Volley is designed for both human developers and AI coding agents. The API is type-safe at compile time, the documentation is structured for machine readability, and the examples are runnable out of the box.
High Performance — 9M+ rec/sec sustained with multi-row Arrow batching and write-behind state caching
Exactly-Once Semantics — Checkpoint-based fault tolerance with aligned barrier snapshotting
Flink-like API — Fluent DataStream API with typestate-enforced compile-time safety
Expression Engine — Vectorized filter_expr(), select_expr(), aggregate_expr() powered by DataFusion (without SQL).
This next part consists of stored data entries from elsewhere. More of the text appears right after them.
Calculated properties

formula  symmetry  case  functional  remark  result
SnSi₇  No. 115  -1% biaxial strain parallel to (001)  rVV10  -  E_strained − E_unstrained 2.118 meV atom⁻¹; average in-plane normal stress (+ tensile, − compressive) -1.489 GPa
Li₇TaO₆  No. 146  (112̄0) in-plane biaxial strain of -2.25%, no out-of-plane cell relaxation  PBEsol  -  E_strained − E_unstrained 7.261 meV atom⁻¹; average in-plane normal stress (+ tensile, − compressive) -5.931 GPa
C15 TiCr₂  -  -1.5% biaxial strain parallel to (001)  MACE-MPA-0 (machine-learned potential)  -  E_strained − E_unstrained 2.704 meV atom⁻¹; average in-plane normal stress (+ tensile, − compressive) -2.241 GPa
MnGaSi  I4/mmm  +2% biaxial strain in the (001) plane  SevenNet-0 (machine-learned potential)  -  E_strained − E_unstrained 5.824 meV atom⁻¹; average in-plane normal stress (+ tensile, − compressive) 3.529 GPa
Sn₂Ge₃SiN₈  No. 160  uniaxial strain ε = -1.5% along [0001]  PET-OMat-S (machine-learned potential)  -  E_strained − E_unstrained 3.086 meV atom⁻¹; uniaxial stress σ (positive in tension) -5.942 GPa
rock-salt MgSe  Fm-3m  +1.8% shear strain between [110] and [001]  r²SCAN  -  E_strained − E_unstrained 1.005 meV atom⁻¹; shear stress 0.880 GPa
RbKAu₂SeS  No. 38  +0.5% biaxial strain parallel to (001)  r²SCAN  -  E_strained − E_unstrained 0.130 meV atom⁻¹; average in-plane normal stress (+ tensile, − compressive) 0.137 GPa
VCo₃Al₂  No. 123  uniaxial strain ε = +2.4% along [001]  HISS  doubtful  E_strained − E_unstrained 1.275 meV atom⁻¹; uniaxial stress σ (positive in tension) 2.041 GPa
alpha-quartz GeO2  P3121  +1.5% biaxial strain in the (0001) plane  r²SCAN  -  E_strained − E_unstrained 1.391 meV atom⁻¹; average in-plane normal stress (+ tensile, − compressive) 1.074 GPa
ScInAl2N4  P-4m2  +2.4% biaxial strain in the (001) plane  r²SCAN  -  E_strained − E_unstrained 8.127 meV atom⁻¹; average in-plane normal stress (+ tensile, − compressive) 4.200 GPa
α-Al₄SiC₄  -  uniaxial strain ε = +2% along [11̄00]  r²SCAN  -  E_strained − E_unstrained 4.615 meV atom⁻¹; uniaxial stress σ (positive in tension) 6.540 GPa
Al₂NP  No. 160  -1.5% biaxial strain parallel to (0001)  N12  -  E_strained − E_unstrained 4.721 meV atom⁻¹; average in-plane normal stress (+ tensile, − compressive) -3.545 GPa
Y2CN2O2  P-3m1  +4.5% shear strain between [11-20] and [1-100]  r²SCAN  -  E_strained − E_unstrained 4.335 meV atom⁻¹; shear stress 2.207 GPa
CuAl  Pm-3m  +1.6% biaxial strain in the (001) plane  BEEF-vdW  doubtful  E_strained − E_unstrained -5.751 meV atom⁻¹
B₅Bi₂As₂Sb  No. 160  +2% biaxial strain parallel to (0001)  r²SCAN  -  E_strained − E_unstrained 10.70 meV atom⁻¹; average in-plane normal stress (+ tensile, − compressive) 4.758 GPa
fcc Ir  Fm-3m  +1.6% uniaxial strain along [110]  GFN1-xTB (tight binding)  -  E_strained − E_unstrained 3.816 meV atom⁻¹; uniaxial stress σ (positive in tension) 4.057 GPa
BaCaAg2As2  P-3m1  -2% biaxial strain in the (11-20) plane  r²SCAN+SOC  -  E_strained − E_unstrained 6.970 meV atom⁻¹; average in-plane normal stress (+ tensile, − compressive) -2.334 GPa
InAl₃SbAs₃  No. 156  +3% biaxial strain parallel to (101̄0)  N12  -  E_strained − E_unstrained 17.42 meV atom⁻¹; average in-plane normal stress (+ tensile, − compressive) 3.590 GPa
Cd₂Si₂PSbAs₂  No. 5  uniaxial strain ε = -1% along [010]  PET-MAD-S 1.6 (machine-learned potential)  -  E_strained − E_unstrained 0.496 meV atom⁻¹; uniaxial stress σ (positive in tension) -0.609 GPa
rhombohedral elemental antimony  No. 166  -0.5% biaxial strain parallel to (112̄0)  PBEsol  -  E_strained − E_unstrained 0.437 meV atom⁻¹; average in-plane normal stress (+ tensile, − compressive) -0.438 GPa
Bi₂S₂Se  No. 166  uniaxial strain ε = -0.8% along [11̄00]  rVV10  -  E_strained − E_unstrained 0.344 meV atom⁻¹; uniaxial stress σ (positive in tension) -0.496 GPa
Zr2RuSi2  Immm  +1% uniaxial strain along [001], other dimensions held  PET-OMat-S (machine-learned potential)  -  E_strained − E_unstrained 1.532 meV atom⁻¹; uniaxial stress σ (positive in tension) 2.858 GPa
GaNbO4  C2/m  +1.5% biaxial strain in the (001) plane  PBEsol  -  E_strained − E_unstrained 5.703 meV atom⁻¹; average in-plane normal stress (+ tensile, − compressive) 4.772 GPa
chalcopyrite silver aluminum disulfide  -  uniaxial strain ε = +1% along [001]  vdW-DF-C09  -  E_strained − E_unstrained 0.156 meV atom⁻¹; uniaxial stress σ (positive in tension) 0.257 GPa
strontium indium oxide  No. 62  +1.6% biaxial strain parallel to (001)  r²SCAN  -  E_strained − E_unstrained 5.237 meV atom⁻¹; average in-plane normal stress (+ tensile, − compressive) 3.850 GPa
silicon dioxide  No. 9  +1.6% biaxial strain parallel to (010)  r²SCAN+D4  -  E_strained − E_unstrained 1.951 meV atom⁻¹; average in-plane normal stress (+ tensile, − compressive) 1.325 GPa
CdMgSSe  No. 160  +0.75% biaxial strain parallel to (0001)  MS-PBEl  -  E_strained − E_unstrained 0.706 meV atom⁻¹; average in-plane normal stress (+ tensile, − compressive) 0.681 GPa
chalcopyrite cadmium germanium diphosphide  -  -0.5% biaxial strain parallel to (001)  SCAN+rVV10  -  E_strained − E_unstrained 0.415 meV atom⁻¹; average in-plane normal stress (+ tensile, − compressive) -0.552 GPa
NaLiCuPS₄  No. 82  -0.8% biaxial strain parallel to (001)  r²SCAN+D3(BJ)  -  E_strained − E_unstrained 0.314 meV atom⁻¹; average in-plane normal stress (+ tensile, − compressive) -0.330 GPa
rock-salt tin(II) selenide  No. 225  uniaxial strain ε = -1.5% along [111]  Hartree-Fock+SOC  -  E_strained − E_unstrained 6.129 meV atom⁻¹; uniaxial stress σ (positive in tension) -2.082 GPa
MgCd₂Hg₂Te₅  No. 160  (0001) in-plane biaxial strain of +2%, no out-of-plane cell relaxation  PBEsol  -  E_strained − E_unstrained 7.679 meV atom⁻¹; average in-plane normal stress (+ tensile, − compressive) 1.720 GPa
Ge3Si  Pmma  +3% biaxial strain in the (010) plane, other dimensions held  PBEsol  -  E_strained − E_unstrained 20.25 meV atom⁻¹; average in-plane normal stress (+ tensile, − compressive) 4.777 GPa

First-principles data

| Crystal | System | Functional | Remark | Result |
|---|---|---|---|---|
| amorphous Si3N4 with 4.3 NH2 and 4.3 NH per nm² | reaction N-H* + HfCl4 → N-HfCl3* + HCl at a full inhibitor layer of methanesulfonic acid (bound by MeSO3H + NH2* → CH3SO3* + NH3; 3.4 per nm²), less one molecule per cell,, 1.16 nm² cell, gas at 10 Pa | transition-state theory on ωB97M-V//r2SCAN+rVV10 | not checked against measurements; its edge-sharing tetrahedra may be unusually reactive; one patch of a glass that a learned potential made; the slab has a lower form; with estimated vibrations | EA (Arrhenius) for volatile product desorption at 250 °C 0.39 eV; lg(k_des/s⁻¹) for gaseous product desorption, T = 250 °C 12.0 |
| a-Ta₂O₅ with a surface OH coverage of 4.7 per nm² | reaction O-H* + HfCp(NMe2)3 → O-Hf(C5H5)(NMe2)2* + HNMe2 (HfCp(NMe2)3 = (cyclopentadienyl)tris(dimethylamido)hafnium), 1.27 nm² cell, gas at 10 Pa | transition-state theory on r2SCAN+rVV10 | not checked against measurements; an upper limit; one patch of a glass that a learned potential made; the slab has a lower form | EA (Arrhenius) for volatile product desorption at 250 °C 0.83 eV; log10 of the prefactor of desorption of the gaseous product in s⁻¹ at 250 °C 18.8; lg(k_des/s⁻¹) for gaseous product desorption, T = 250 °C 10.7 |
| SiOCH, modeled as methylated amorphous SiO₂ with 2.8 Si-CH₃ and 1.4 OH per nm² | reaction O-H* + CoCp2 → O-Co(C5H5)* + CpH (CoCp2 = bis(cyclopentadienyl)cobalt) at a full inhibitor layer of bis(dimethylamino)dimethylsilane (bound by SiMe2(NMe2)2 + H* → SiC4H12N* + C2H7N; 0.7 per nm²), 1.45 nm² cell, gas at 10 Pa | transition-state theory on rev-vdW-DF2//r2SCAN+rVV10 | not checked against measurements; one patch of a glass that a learned potential made; the slab may have a lower form; with estimated vibrations | EA (Arrhenius) for volatile product desorption at 250 °C 1.12 eV; lg(k_des/s⁻¹) for gaseous product desorption, T = 250 °C 8.3 |
| a-HfO₂ with a surface OH coverage of 6.7 per nm² | reaction [C6H5S]* + HfCl4 → Cl* + [C6H5S]HfCl3 at a full inhibitor layer of benzenethiol (bound by PhSH + OH* → C6H5S* + H2O; 4.2 per nm²), less one molecule per cell,, 1.19 nm² cell, gas at 10 Pa | transition-state theory on rev-vdW-DF2//r2SCAN+rVV10 | not checked against measurements; in the adsorbed product the ligand only bridges to the surface; one patch of a glass that a learned potential made; with estimated vibrations | EA (Arrhenius) for volatile product desorption at 250 °C 0.78 eV; lg(k_des/s⁻¹) for gaseous product desorption, T = 250 °C 12.5 |
| a-TiO₂ with a surface OH coverage of 4.1 per nm² | reaction Ru(dmbd)(CO)3 → Ru(dmbd)(CO)2* + CO (Ru(dmbd)(CO)3 = tricarbonyl(2,3-dimethylbutadiene)ruthenium), 1.46 nm² cell, gas at 10 Pa | transition-state theory on rev-vdW-DF2//r2SCAN+rVV10 | not checked against measurements; one patch of a glass that a learned potential made; with estimated vibrations | EA (Arrhenius) for volatile product desorption at 250 °C 0.21 eV; lg(k_des/s⁻¹) for gaseous product desorption, T = 250 °C 11.4 |
| a-Al₂O₃ with a surface OH coverage of 7.2 per nm² | reaction O-H* + SiCl4 → O-SiCl3* + HCl, 1.11 nm² cell, gas at 10 Pa | transition-state theory on ωB97M-V//r2SCAN+rVV10 | not checked against measurements; one patch of a glass that a learned potential made; other bonds change too; the slab has a lower form | EA (Arrhenius) for volatile product desorption at 250 °C 0.34 eV; lg(k_des/s⁻¹) for gaseous product desorption, T = 250 °C 11.8 |
| hydroxylated m-ZrO₂(1̄11) with 4.5 × 10¹⁴ bridging OH/cm² | reaction [C4H10O3P]H* + Hf(NMe2)4 → [C4H10O3P]Hf(NMe2)3* + HNMe2 (Hf(NMe2)4 = tetrakis(dimethylamido)hafnium) at a full inhibitor layer of butylphosphonic acid (bound by BuPO3H2 + OH* → PC4H10O3* + H2O; 4.5 per nm²), less one molecule per cell,, 1.33 nm² cell, gas at 10 Pa | transition-state theory on rev-vdW-DF2//r2SCAN+rVV10 | not checked against measurements; a chelated product may be lower; the reference layer relaxed to a lower form; with estimated vibrations | EA (Arrhenius) for volatile product desorption at 250 °C 0.68 eV; lg(k_des/s⁻¹) for gaseous product desorption, T = 250 °C 12.9 |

{"compound": "TiNbMnRu", "space_group": "P4mm", "system": "(110) face, 10.7 Å thick film", "method": "PBEsol", "surface energy [J/m2]": 2.87}
{"compound": "In2S3", "space_group": "R-3c", "system": "(10-10) surface, 3.8 Å film", "method": "PBEsol+D3(BJ)", "remark": "doubtful: it includes the strain energy of another functional's geometry", "surface energy [J/m2]": 0.56}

Multi-type aggregation on native Arrow types (i32, i64, f64, etc.)
Event-Time Windowing — Tumbling, sliding, and session windows with watermark tracking
State Management — RocksDB backend with write-behind cache and hardlink checkpoints
Intra-Node Parallelism — Hash-partitioned parallel operator instances
Kafka Integration — Source and sink with exactly-once transactional semantics
Cloud Blob Sources — S3+SQS, Azure Blob+Queue, GCS+Pub/Sub with Parquet/JSON/CSV/Avro
Table Format Sinks — Delta Lake and Apache Iceberg with exactly-once commits
Kubernetes Operator — VolleyApplication CRD with autoscaling, health checks, and Prometheus
Component Purpose
Apache Arrow In-memory columnar format
DataFusion Query engine and expression evaluation
RocksDB State management and checkpointing
Tokio Async runtime for task-per-stage execution
+-----------------------------------------------------+
| Stream Processing Layer (Rust) |
| +- Fluent Builder API (DataStream, KeyedStream) |
| +- Multi-Row RecordBatch Operators |
| +- Watermarks & Event Time |
| +- Windowing (Tumbling, Sliding, Session) |
| +- Intra-Node Parallelism (hash-partitioned) |
| +- Checkpoint Coordinator |
+-----------------------+-----------------------------+
|
+-----------------------v-----------------------------+
| Async Runtime (Tokio) |
| +- Task-per-Stage Execution |
| +- Bounded Channels (Backpressure) |
| +- Graceful Shutdown |
+-----------------------+-----------------------------+
|
+-----------------------v-----------------------------+
| State Management (RocksDB) |
| +- Write-Behind Accumulator Cache |
| +- BatchStateBackend (multi_get / WriteBatch) |
| +- Per-Key State Isolation |
| +- Hardlink Checkpoints |
+-----------------------+-----------------------------+
|
+-----------------------v-----------------------------+
| Connectors |
| +- Kafka (exactly-once, feature-gated) |
| +- Cloud Blob Stores (S3, Azure, GCS) |
| +- Delta Lake, Iceberg (exactly-once sinks) |
| +- Memory (batched source, counting sink) |
+-----------------------------------------------------+
Benchmarked on a single node (12 CPUs, Apple Silicon):
Configuration Throughput
Single-row, parallelism=1 850K rec/s
Batch=1000, parallelism=4 8.7M rec/s
Sustained 10s (batch=1000, parallelism=4) 9.4M rec/s
Connector Formats Status
Kafka JSON Available (feature-gated)
AWS S3 + SQS Parquet, JSON, CSV, Avro Available
Azure Blob + Queue Parquet, JSON, CSV, Avro Available
GCS + Pub/Sub Parquet, JSON, CSV, Avro Available
Memory/Iterator Arrow RecordBatch Available
Connector Formats Status
Kafka JSON Available (feature-gated, transactional)
Delta Lake Parquet Available (exactly-once)
Apache Iceberg Parquet Available (REST catalog)
Memory (collect) Arrow RecordBatch Available